GOP legislators all but fainted on the rotunda floor but were revived with smelling salts long enough to foresee the end of the oil industry and what one of them called “our way of life.” Fifteen House members urged Biden to withdraw the nomination, labeling it “a direct threat to working men and women.” Senator Steve Daines of Montana, a member of the committee that would examine Haaland’s qualifications for the job, denounced her as “radical” twice in the same press release. “Unless my concerns are addressed,” he warned, “I will block her nomination.”
Why all the drama? As someone who has lived in and written about the American West for 30 years, I can tell you that the secretary of the interior, whose main role is overseeing the National Park Service and the Bureau of Land Management (BLM), isn’t usually a memorable figure. The vast majority of Americans who aren’t mine owners or professional environmentalists would be hard-pressed to recall a single one of them by name. Dirk Kempthorne? Ryan Zinke? Sally Jewell? None were household figures like former secretaries of state Hillary Clinton and Colin Powell.

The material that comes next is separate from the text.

Crystal, Space group, experiment, Functional, Result
Nd2Hf2O7 pyrochlore, -, density 8.38 g/cm³, r²SCAN, mass per unit volume 8.28 g/cm^3; energy above the lowest-energy combination of other phases -64 meV atom⁻¹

If the conservative goal was to marginalize Haaland as an extremist, it backfired. Instead she blossomed into a sort of folk hero, complete with hashtags, puff pieces in food magazines, and cover shoots for fashion glossies alongside J.Lo and Rihanna—more like a Top Chef all-star than one of the parade of faceless bureaucrats who inhabit the federal Cabinet. (Sorry, Tom Vilsack.) This is partly because Haaland, a Native American who’s an enrolled member of New Mexico’s Laguna Pueblo, had already qualified as a bona fide historic figure. In 2017, along with Sharice Davids of Kansas, she was one of the first Native women elected to Congress. Under Biden, she became the first Native American—man or woman—nominated to a Cabinet position.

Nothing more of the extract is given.